Visualization and comparison of classical structures and quantum states of 4D maps

TL;DR

This paper introduces 3D phase-space slices for visualizing and comparing classical and quantum structures in 4D maps, demonstrating their effectiveness over traditional methods and confirming semi-classical eigenfunction hypotheses.

Contribution

It proposes a novel 3D phase-space slice method for visualizing 4D maps and compares classical and quantum structures, validating semi-classical eigenfunction hypotheses.

Findings

3D phase-space slices effectively visualize classical structures.

Husimi functions of eigenstates match classical phase space features.

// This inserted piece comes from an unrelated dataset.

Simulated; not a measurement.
{"formula": "V4W2C3As3", "space_group": "C2/c", "property": "Bader charges", "method": {"name": "r²SCAN, with Bader's analysis of the density", "program": "our DFT code", "known_error": "In our tests on over 100 crystals, our DFT code's and VASP's mean charges of an element differed by 0.01 e in the median, and by about 0.3 e at most, in perchlorates, where our DFT code's match a calculation with all the electrons."}, "notes": ["A Bader charge is not an oxidation state: in a salt it's usually smaller, and in an alloy it also counts how the atoms share the space.", "Our own script averages the atoms' charges, and gives any maximum of the density on a bond between two like atoms of a non-metal or metalloid to those atoms.", "Electrons between the atoms, as in an electride, count as an atom's unless the density has a maximum there.", "The values leave out spin–orbit coupling."], "structure": {"cell": {"a": 9.468, "b": 5.468, "c": 11.88, "beta": 105.43}, "sites": [["V", "8f", 0.1135, 0.0813, 0.0909], ["V", "8f", 0.2188, 0.0849, 0.409], ["W", "8f", 0.0541, 0.4158, 0.909], ["C", "4c", 0.25, 0.25, 0], ["C", "8f", 0.0857, 0.243, 0.5], ["As", "4e", 0, 0.9278, 0.25], ["As", "8f", 0.1723, 0.4113, 0.2506]], "relaxed_in": "r²SCAN", "starting_structure": "a calculated one from the Open Quantum Materials Database"}, "values": {"mean_charges_e": {"V": 1.34, "W": 1.28, "C": -1.73, "As": -0.91}, "mean_basin_volumes_Å3": {"V": 8.7, "W": 12.8, "C": 10.7, "As": 18.5}}, "ground_state": {"method": "r²SCAN", "program": "our DFT code", "energy_above_hull_meV_per_atom": 103, "magnetic_order": "none"}, "run_times": {"this_property": ["Our DFT code, r²SCAN single point with Bader charges (24 atoms, 288 k-points): 48 s on 16 vCPUs (Intel Xeon)."]}}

Method outperforms standard visualization techniques.

Abstract

For generic 4D symplectic maps we propose the use of 3D phase-space slices which allow for the global visualization of the geometrical organization and coexistence of regular and chaotic motion. As an example we consider two coupled standard maps. The advantages of the 3D phase-space slices are presented in comparison to standard methods like 3D projections of orbits, the frequency analysis, and a chaos indicator. Quantum mechanically, the 3D phase-space slices allow for the first comparison of Husimi functions of eigenstates of 4D maps with classical phase space structures. This confirms the semi-classical eigenfunction hypothesis for 4D maps.